[Work item A]
List every distinct name beginning with "params." that occurs in the Nextflow text.
[Work item B]
According to the Nextflow text, which argument is used to specify the path of the nextflow.config file when you are not in the directory containing it?

We will need to use custom functions to read in the file and stage them as inputs for our workflow.
See the nextflow script below. Save it and run nextflow run <script_name>.nf --input 'samples.csv'
Note
We are testing this locally, so we are not deploying from Github. If you are not in the directory containing the nextflow.config file, specify it’s path with the -c argument.
#!/usr/bin/env nextflow
// parse input data
if(has_extension(params.input, ".csv")){
csv_file = file(params.input, checkIfExists: true)
ch_input = extract_data(csv_file)
}else{
exit 1, "error: The sample input file must have the extension '.csv'."
}
// stage input data
( ch_qc_reads, ch_raw_reads) = ch_input.into(2)
ch_raw_reads.view()
process FASTQC{
tag "${base}"
publishDir params.outdir, mode: 'copy',
saveAs: { params.save_qc_intermediates ? "fastqc/${it}" : null }
when:
params.run_qc
input:
tuple val(base), file(reads) from ch_qc_reads
output:
tuple val(base), file("*.{html,zip}") into ch_multiqc
script:
"""
fastqc -q $reads
"""
}
/*
================================================================================
AUXILLARY FUNCTIONS
================================================================================
*/
// Check if a row has the expected number of item
def checkNumberOfItem(row, number) {
if (row.size() != number) exit 1, "error: Invalid CSV input - malformed row (e.g. missing column) in ${row}, consult documentation."

[Extracted entries]

Relaxed structures: Zr4NbNi5Sn5

In Zr4NbNi5Sn5, one Sn atom in 15 (site 5 of 5) was replaced by Al, Ge or Cd. All runs used one cell of 45 atoms, in which the atoms and the lattice relaxed.

Zr4NbNi5Sn5 (R3m), relaxed in r2SCAN:
{"group": "R3m", "cell": {"a": 4.3, "c": 52.713}, "sites": [["Nb", "3a", 0, 0, 0.7994], ["Ni", "3a", 0, 0, 0.1486], ["Ni", "3a", 0, 0, 0.3504], ["Ni", "3a", 0, 0, 0.549], ["Ni", "3a", 0, 0, 0.7513], ["Ni", "3a", 0, 0, 0.9498], ["Sn", "3a", 0, 0, 0.1004], ["Sn", "3a", 0, 0, 0.3], ["Sn", "3a", 0, 0, 0.4986], ["Sn", "3a", 0, 0, 0.7005], ["Sn", "3a", 0, 0, 0.8995], ["Zr", "3a", 0, 0, 0.0001], ["Zr", "3a", 0, 0, 0.1993], ["Zr", "3a", 0, 0, 0.4004], ["Zr", "3a", 0, 0, 0.5996]]}

Zr4NbNi5Sn5 (R3m), relaxed in PBEsol:
{"group": "R3m", "cell": {"a": 4.27, "c": 52.342}, "sites": [["Nb", "3a", 0, 0, 0.7995], ["Ni", "3a", 0, 0, 0.1487], ["Ni", "3a", 0, 0, 0.3504], ["Ni", "3a", 0, 0, 0.549], ["Ni", "3a", 0, 0, 0.7512], ["Ni", "3a", 0, 0, 0.9498], ["Sn", "3a", 0, 0, 0.1004], ["Sn", "3a", 0, 0, 0.3], ["Sn", "3a", 0, 0, 0.4986], ["Sn", "3a", 0, 0, 0.7004], ["Sn", "3a", 0, 0, 0.8995], ["Zr", "3a", 0, 0, 0.0001], ["Zr", "3a", 0, 0, 0.1993], ["Zr", "3a", 0, 0, 0.4003], ["Zr", "3a", 0, 0, 0.5996]]}

Zr4NbNi5Sn5 (R3m), relaxed in HSE06:
{"group": "R3m", "cell": {"a": 4.286, "c": 52.544}, "sites": [["Nb", "3a", 0, 0, 0.2006], ["Ni", "3a", 0, 0, 0.0502], ["Ni", "3a", 0, 0, 0.2487], ["Ni", "3a", 0, 0, 0.451], ["Ni", "3a", 0, 0, 0.6496], ["Ni", "3a", 0, 0, 0.8513], ["Sn", "3a", 0, 0, 0.1005], ["Sn", "3a", 0, 0, 0.2995], ["Sn", "3a", 0, 0, 0.5015], ["Sn", "3a", 0, 0, 0.7], ["Sn", "3a", 0, 0, 0.8995], ["Zr", "3a", 0, 0, 0.4005], ["Zr", "3a", 0, 0, 0.5996], ["Zr", "3a", 0, 0, 0.8007], ["Zr", "3a", 0, 0, 0.9999]]}

Al substituting for Sn (site 5 of 5) in Zr4NbNi5Sn5 (R3m), 1 in 15, relaxed in r2SCAN:
45
Lattice="6.4385 -3.7173 0.0001 6.4385 3.7173 0 -2.1461 1.239 17.545" pbc="T T T"
Zr 0 0 0.019
Zr 4.292 0 0.015
Zr 8.585 0 0.015
Sn 4.283 -2.473 1.779
Sn 2.155 1.244 1.779
Sn 6.439 1.229 1.779
Ni 4.292 0 2.648
Ni 8.585 0 2.648
Ni 0 0 2.693
Zr 6.438 -1.279 3.564
Zr 2.111 -1.219 3.564
Zr 4.327 2.498 3.564
Al 0 0 5.281
Sn 4.292 0 5.286
Sn 8.585 0 5.286
Ni 6.438 -1.285 6.172
Ni 2.107 -1.216 6.172
Ni 4.332 2.501 6.172
Zr 4.338 -2.504 7.002
Zr 2.101 1.213 7.001
Zr 6.439 1.291 7.002
Sn 2.161 -1.248 8.818
Sn 6.439 -1.222 8.818
Sn 4.277 2.47 8.818
Ni 4.301 -2.483 9.719
Ni 2.138 1.234 9.719
Ni 6.439 1.249 9.719
Nb 0 0 10.54
Nb 4.292 0 10.551
Nb 8.585 0 10.551
Sn 4.293 -2.479 12.258
Sn 2.146 1.239 12.258
Sn 6.439 1.24 12.258
Ni 0 0 13.082
Ni 4.292 0 13.085
Ni 8.585 0 13.085
Zr 2.146 -1.239 14.026
Zr 6.439 -1.239 14.026
Zr 4.293 2.478 14.026
Sn 0 0 15.776
Sn 4.292 0 15.777
Sn 8.585 0 15.777
Ni 2.148 -1.24 16.65
Ni 6.437 -1.24 16.65
Ni 4.293 2.48 16.65

Al substituting for Sn (site 5 of 5) in Zr4NbNi5Sn5 (R3m), 1 in 15, relaxed in PBEsol:
45
Lattice="6.3934 -3.6913 0 6.3934 3.6913 0 -2.1311 1.2304 17.4225" pbc="T T T"
Zr 0 0 0.019
Zr 4.262 0 0.016
Zr 8.525 0 0.016
Sn 4.254 -2.456 1.767
Sn 2.139 1.235 1.767
Sn 6.393 1.221 1.767
Ni 4.262 0 2.631
Ni 8.525 0 2.631
Ni 0 0 2.673
Zr 6.393 -1.266 3.538
Zr 2.1 -1.212 3.538
Zr 4.293 2.479 3.538
Al 0 0 5.245
Sn 4.262 0 5.25
Sn 8.525 0 5.25
Ni 6.393 -1.273 6.13
Ni 2.094 -1.209 6.13
Ni 4.299 2.482 6.13
Zr 4.303 -2.485 6.957
Zr 2.09 1.207 6.957
Zr 6.393 1.278 6.957
Sn 2.145 -1.239 8.754
Sn 6.393 -1.214 8.754
Sn 4.248 2.453 8.754
Ni 4.27 -2.465 9.645
Ni 2.123 1.226 9.645
Ni 6.393 1.24 9.645
Nb 0 0 10.462
Nb 4.262 0 10.473
Nb 8.525 0 10.473
Sn 4.263 -2.461 12.173
Sn 2.131 1.23 12.173
Sn 6.394 1.231 12.173
Ni 0 0 12.994
Ni 4.262 0 12.997
Ni 8.525 0 12.997
Zr 2.131 -1.23 13.928
Zr 6.394 -1.231 13.928
Zr 4.263 2.461 13.928
Sn 0 0 15.666
Sn 4.262 0 15.667
Sn 8.525 0 15.667
Ni 2.132 -1.231 16.536
Ni 6.392 -1.231 16.536
Ni 4.262 2.462 16.536

Al substituting for Sn (site 5 of 5) in Zr4NbNi5Sn5 (R3m), 1 in 15, relaxed in HSE06:
45
Lattice="6.4165 -3.7046 0.0002 6.4166 3.7047 0.0001 -2.1385 1.2347 17.4891" pbc="T T T"
Zr 0 0 0.019
Zr 4.278 0 0.015
Zr 8.555 0 0.015
Sn 4.268 -2.464 1.772
Sn 2.148 1.24 1.772
Sn 6.417 1.224 1.772
Ni 4.278 0 2.641
Ni 8.555 0 2.641
Ni 0 0 2.682
Zr 6.417 -1.275 3.554
Zr 2.104 -1.215 3.554
Zr 4.312 2.49 3.554
Al 0 0 5.265
Sn 4.278 0 5.27
Sn 8.555 0 5.27
Ni 6.417 -1.276 6.157
Ni 2.103 -1.214 6.157
Ni 4.313 2.49 6.157
Zr 4.324 -2.496 6.98
Zr 2.093 1.208 6.98
Zr 6.417 1.288 6.98
Sn 2.154 -1.243 8.796
Sn 6.417 -1.218 8.796
Sn 4.263 2.461 8.796
Ni 4.286 -2.475 9.685
Ni 2.131 1.23 9.685
Ni 6.417 1.245 9.685
Nb 0 0 10.509
Nb 4.278 0 10.52
Nb 8.556 0 10.52
Sn 4.278 -2.47 12.213
Sn 2.139 1.235 12.213
Sn 6.417 1.235 12.213
Ni 0 0 13.039
Ni 4.278 0 13.043
Ni 8.556 0 13.044
Zr 2.138 -1.235 13.98
Zr 6.417 -1.236 13.98
Zr 4.279 2.47 13.98
Sn 0 0 15.724
Sn 4.278 -0.001 15.724
Sn 8.556 0 15.725
Ni 2.14 -1.236 16.597
Ni 6.416 -1.236 16.597
Ni 4.278 2.471 16.597

Ge substituting for Sn (site 5 of 5) in Zr4NbNi5Sn5 (R3m), 1 in 15, relaxed in r2SCAN:
45
Lattice="6.4338 -3.7145 0.0001 6.4339 3.7147 0 -2.1444 1.2381 17.5245" pbc="T T T"
Zr 0 0 0.026
Zr 4.289 0 0.007
Zr 8.578 0 0.007
Sn 4.275 -2.468 1.777
Sn 2.159 1.246 1.777
Sn 6.434 1.222 1.777
Ni 0 0 2.706
Ni 4.289 0 2.656
Ni 8.578 0 2.656
Zr 6.434 -1.283 3.561
Zr 2.106 -1.216 3.561
Zr 4.328 2.499 3.561
Ge 0 0 5.287
Sn 4.289 0 5.278
Sn 8.578 0 5.278
Ni 6.434 -1.292 6.16
Ni 2.098 -1.211 6.16
Ni 4.336 2.503 6.16
Zr 4.321 -2.495 7.004
Zr 2.113 1.22 7.004
Zr 6.434 1.275 7.004
Sn 2.154 -1.244 8.816
Sn 6.434 -1.227 8.816
Sn 4.28 2.471 8.816
Ni 4.294 -2.479 9.691
Ni 2.14 1.235 9.691
Ni 6.434 1.244 9.691
Nb 0 0 10.526
Nb 4.289 0 10.533
Nb 8.579 0 10.533
Sn 4.29 -2.477 12.236
Sn 2.144 1.238 12.236
Sn 6.434 1.239 12.236
Ni 0 0 13.07
Ni 4.289 0 13.072
Ni 8.579 0 13.072
Zr 2.144 -1.238 14.003
Zr 6.435 -1.238 14.003
Zr 4.289 2.475 14.003
Sn -0.002 0.001 15.755
Sn 4.289 -0.002 15.755
Sn 8.581 0.001 15.755
Ni 2.147 -1.239 16.639
Ni 6.432 -1.24 16.639
Ni 4.29 2.479 16.639

Ge substituting for Sn (site 5 of 5) in Zr4NbNi5Sn5 (R3m), 1 in 15, relaxed in PBEsol:
45
Lattice="6.3887 -3.6885 0.0001 6.3888 3.6887 0.0001 -2.1293 1.2294 17.4028" pbc="T T T"
Zr 0 0 0.027
Zr 4.259 0 0.008
Zr 8.518 0 0.009
Sn 4.246 -2.452 1.764
Sn 2.142 1.237 1.764
Sn 6.389 1.215 1.764
Ni 4.259 0 2.638
Ni 8.518 0 2.638
Ni 0 0 2.69
Zr 6.389 -1.272 3.536
Zr 2.093 -1.208 3.536
Zr 4.296 2.48 3.536
Ge 0 0 5.249
Sn 4.259 0 5.243
Sn 8.518 0 5.243
Ni 6.389 -1.283 6.117
Ni 2.083 -1.203 6.117
Ni 4.306 2.486 6.117
Zr 4.289 -2.476 6.956
Zr 2.1 1.212 6.956
Zr 6.389 1.264 6.956
Sn 2.139 -1.235 8.751
Sn 6.389 -1.218 8.751
Sn 4.25 2.454 8.751
Ni 4.264 -2.462 9.62
Ni 2.125 1.227 9.619
Ni 6.389 1.235 9.619
Nb 0 0 10.448
Nb 4.259 0 10.455
Nb 8.518 0 10.455
Sn 4.26 -2.46 12.152
Sn 2.129 1.229 12.152
Sn 6.389 1.23 12.152
Ni 0 0 12.982
Ni 4.259 0 12.984
Ni 8.519 0 12.984
Zr 2.129 -1.229 13.909
Zr 6.39 -1.229 13.909
Zr 4.259 2.458 13.909
Sn -0.002 0.001 15.646
Sn 4.259 -0.002 15.647
Sn 8.52 0.001 15.647
Ni 2.132 -1.231 16.525
Ni 6.387 -1.231 16.525
Ni 4.26 2.461 16.525

Ge substituting for Sn (site 5 of 5) in Zr4NbNi5Sn5 (R3m), 1 in 15, relaxed in HSE06:
45
Lattice="6.4118 -3.7019 0.0001 6.412 3.7022 0 -2.1371 1.2338 17.4683" pbc="T T T"
Zr 0 0 0.023
Zr 4.275 0 0.005
Zr 8.549 0 0.005
Sn 4.261 -2.46 1.769
Sn 2.151 1.242 1.769
Sn 6.412 1.218 1.769
Ni 4.275 0 2.647
Ni 8.549 0 2.647
Ni 0 0 2.697
Zr 6.412 -1.279 3.551
Zr 2.099 -1.212 3.551
Zr 4.313 2.49 3.551
Ge 0 0 5.27
Sn 4.275 0 5.262
Sn 8.549 0 5.262
Ni 6.412 -1.287 6.143
Ni 2.091 -1.207 6.143
Ni 4.321 2.495 6.143
Zr 4.307 -2.487 6.986
Zr 2.105 1.215 6.986
Zr 6.412 1.271 6.986
Sn 2.147 -1.239 8.793
Sn 6.412 -1.223 8.794
Sn 4.265 2.463 8.793
Ni 4.279 -2.471 9.658
Ni 2.133 1.231 9.657
Ni 6.412 1.24 9.657
Nb 0 0 10.494
Nb 4.275 0 10.501
Nb 8.549 0 10.501
Sn 4.276 -2.468 12.192
Sn 2.137 1.233 12.192
Sn 6.412 1.235 12.192
Ni 0 0 13.03
Ni 4.275 0 13.032
Ni 8.55 0 13.032
Zr 2.137 -1.234 13.955
Zr 6.413 -1.234 13.955
Zr 4.275 2.467 13.955
Sn -0.002 0.001 15.702
Sn 4.275 -0.002 15.702
Sn 8.551 0.001 15.702
Ni 2.139 -1.235 16.585
Ni 6.41 -1.235 16.586
Ni 4.275 2.47 16.585

Cd substituting for Sn (site 5 of 5) in Zr4NbNi5Sn5 (R3m), 1 in 15, relaxed in r2SCAN:
45
Lattice="6.4495 -3.7236 0 6.4495 3.7236 0 -2.1499 1.2413 17.5782" pbc="T T T"
Zr 0 0 0.003
Zr 4.3 0 0.02
Zr 8.599 0 0.02
Sn 4.293 -2.479 1.778
Sn 2.156 1.245 1.778
Sn 6.45 1.234 1.778
Ni 0 0 2.582
Ni 4.3 0 2.646
Ni 8.599 0 2.645
Zr 6.45 -1.266 3.567
Zr 2.128 -1.229 3.567
Zr 4.321 2.495 3.567
Cd 0 0 5.275
Sn 4.3 0 5.3
Sn 8.599 0 5.3
Ni 2.197 -1.269 6.227
Ni 6.45 -1.186 6.227
Ni 4.252 2.455 6.227
Zr 4.354 -2.514 7.013
Zr 2.096 1.21 7.013
Zr 6.449 1.304 7.013
Sn 2.173 -1.255 8.834
Sn 6.449 -1.215 8.834
Sn 4.277 2.469 8.834
Ni 4.312 -2.49 9.761
Ni 2.137 1.234 9.762
Ni 6.45 1.256 9.762
Nb 0 0 10.561
Nb 4.3 0 10.575
Nb 8.599 0 10.575
Sn 4.3 -2.483 12.289
Sn 2.149 1.241 12.29
Sn 6.449 1.242 12.29
Ni 0 0 13.095
Ni 4.3 0 13.1
Ni 8.599 0 13.1
Zr 2.15 -1.241 14.06
Zr 6.449 -1.242 14.06
Zr 4.3 2.483 14.06
Sn 0.001 -0.001 15.805
Sn 4.3 0.001 15.806
Sn 8.598 -0.001 15.806
Ni 2.147 -1.239 16.664
Ni 6.452 -1.24 16.664
Ni 4.3 2.479 16.664

Cd substituting for Sn (site 5 of 5) in Zr4NbNi5Sn5 (R3m), 1 in 15, relaxed in PBEsol:
45
Lattice="6.4042 -3.6975 -0.0001 6.4042 3.6974 0 -2.1348 1.2326 17.4514" pbc="T T T"
Zr 0 0 0.005
Zr 4.269 0 0.019
Zr 8.539 0 0.019
Sn 4.262 -2.461 1.765
Sn 2.142 1.237 1.765
Sn 6.404 1.224 1.765
Ni 0 0 2.569
Ni 4.269 0 2.629
Ni 8.539 0 2.629
Zr 6.404 -1.255 3.54
Zr 2.115 -1.221 3.54
Zr 4.289 2.476 3.54
Cd 0 0 5.241
Sn 4.269 0 5.261
Sn 8.539 0 5.261
Ni 2.18 -1.259 6.181
Ni 6.404 -1.18 6.181
Ni 4.224 2.439 6.181
Zr 4.319 -2.494 6.969
Zr 2.085 1.204 6.969
Zr 6.404 1.29 6.969
Sn 2.156 -1.245 8.77
Sn 6.404 -1.208 8.77
Sn 4.248 2.453 8.77
Ni 4.282 -2.472 9.683
Ni 2.123 1.225 9.683
Ni 6.404 1.246 9.683
Nb 0 0 10.479
Nb 4.269 0 10.492
Nb 8.539 0 10.492
Sn 4.27 -2.465 12.2
Sn 2.134 1.232 12.201
Sn 6.404 1.233 12.201
Ni 0 0 13.005
Ni 4.269 0 13.01
Ni 8.539 0 13.01
Zr 2.135 -1.233 13.957
Zr 6.404 -1.233 13.957
Zr 4.27 2.466 13.957
Sn 0.001 0 15.691
Sn 4.269 0.001 15.692
Sn 8.538 0 15.692
Ni 2.132 -1.231 16.548
Ni 6.406 -1.231 16.548
Ni 4.269 2.462 16.548

Cd substituting for Sn (site 5 of 5) in Zr4NbNi5Sn5 (R3m), 1 in 15, relaxed in HSE06:
45
Lattice="6.4284 -3.7114 -0.0001 6.4284 3.7114 0 -2.143 1.2372 17.5231" pbc="T T T"
Zr 0 0 0.004
Zr 4.286 0 0.02
Zr 8.571 0 0.02
Sn 4.279 -2.471 1.77
Sn 2.149 1.241 1.77
Sn 6.428 1.23 1.77
Ni 0 0 2.571
Ni 4.286 0 2.637
Ni 8.571 0 2.637
Zr 6.428 -1.259 3.555
Zr 2.124 -1.226 3.555
Zr 4.304 2.485 3.555
Cd 0 0 5.259
Sn 4.286 0 5.284
Sn 8.571 0 5.284
Ni 2.193 -1.266 6.212
Ni 6.428 -1.179 6.212
Ni 4.236 2.445 6.212
Zr 4.338 -2.505 6.993
Zr 2.09 1.207 6.993
Zr 6.428 1.297 6.993
Sn 2.165 -1.25 8.814
Sn 6.428 -1.212 8.814
Sn 4.264 2.462 8.814
Ni 4.298 -2.482 9.728
Ni 2.13 1.23 9.728
Ni 6.428 1.252 9.728
Nb 0 0 10.531
Nb 4.285 0 10.544
Nb 8.571 0 10.544
Sn 4.285 -2.474 12.245
Sn 2.143 1.237 12.246
Sn 6.428 1.237 12.246
Ni 0 0 13.052
Ni 4.285 0 13.058
Ni 8.571 0 13.058
Zr 2.142 -1.237 14.015
Zr 6.428 -1.238 14.015
Zr 4.286 2.475 14.015
Sn 0.001 0 15.753
Sn 4.285 0.001 15.753
Sn 8.57 -0.001 15.753
Ni 2.14 -1.235 16.612
Ni 6.431 -1.236 16.612
Ni 4.286 2.471 16.612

[Your solution A]
params.input, params.outdir, params.save_qc_intermediates, params.run_qc

[Your solution B]
The -c argument.